I just got the Disc Eraser in the mail and took a second out of my lunch to give it a quick, right-out-of-the-box review. Looks like it does its job pretty well. It cuts right through optical media like nobody’s business, but it’s nothing a razorblade from the hardware store can’t handle. You decide if it’s worth the $12.95 it costs.









I’m sure it’s worth $12. But your video review? Dude, you’re running a gadget blog – please tell me you can do better than that!
Dude – why you still sporting the matzoh from Passover? :-P
I don’t doubt that this renders the disc unreadable, but for $13, I’d rather that it was the kind that spirals cuts all over the surface of the disc, thus ensuring that it’s even harder to recover the data. If you just used that line-cut one in the video once, there’s still quite a bit of data that could potentially be retrieved from the extremely large un-cut area.
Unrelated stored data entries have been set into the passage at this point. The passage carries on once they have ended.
CdHfMo3O12 in P63/m was studied in ML-r²SCAN (remark: without LO-TO splitting), where its highest-frequency Γ mode without LO–TO splitting equals 1020 cm-1.
Within ML-r²SCAN, Ba2TiO4 in Pnma (remark: without LO-TO splitting) is found to have a highest-frequency Γ mode without LO–TO splitting of 800 cm-1.
TiRhIn in Cm was studied in ML-r²SCAN (remark: without LO-TO splitting), where its highest-frequency Γ mode without LO–TO splitting equals 259 cm-1.
Within ML-r²SCAN, Sr3Y16AgIr4 in P3 (remark: without LO-TO splitting) is found to have a highest-frequency Γ mode without LO–TO splitting of 181 cm-1.
K3As in P63/mmc was studied in ML-r²SCAN+rVV10 (remark: without LO-TO splitting), where its highest-frequency Γ mode without LO–TO splitting equals 142 cm-1.
Rb3InO3 in P2/m was studied in ML-r²SCAN+U (remark: without LO-TO splitting), where its highest-frequency Γ mode without LO–TO splitting equals 574 cm-1.
RbNaCuSi4O10 in P1 was studied in ML-r²SCAN (remark: without LO-TO splitting), where its highest-frequency Γ mode without LO–TO splitting equals 1144 cm-1.
Within ML-r²SCAN, Mg2VN3 in Cmc21 (remark: without LO-TO splitting) is found to have a highest-frequency Γ mode without LO–TO splitting of 879 cm-1.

Still, it’s good enough for home use and people who don’t have to wear tinfoil hats ;)
Thanks for your response. In developing the product, SunZag’s optical strip method tested unrecoverable by CD recovery companies. Discs were tested with only 1 strip on the surface – sure, you can apply more strips if you’d like, since it only takes 2 seconds to do…BUT since the data is encoded DIGITALLY, one strip is all that is required. This is an amazing breakthrough, there is no need to destroy every bit of data on CDs since that is overkill for digital systems (unlike an old record, which is analog, you’d need to destroy everything). The Disc Eraser works because the optical strip is thick enough, and precisely applied at the most effective skew angle. Therefore, it is much more effective than using a blade to randomly scratch up the surface. The Disc Eraser is surprisingly simple because it’s based on digital data destruction, not physical…and it promotes CD recycling rather than creating ewaste particles, which is what breaking, cutting up, and shredding does.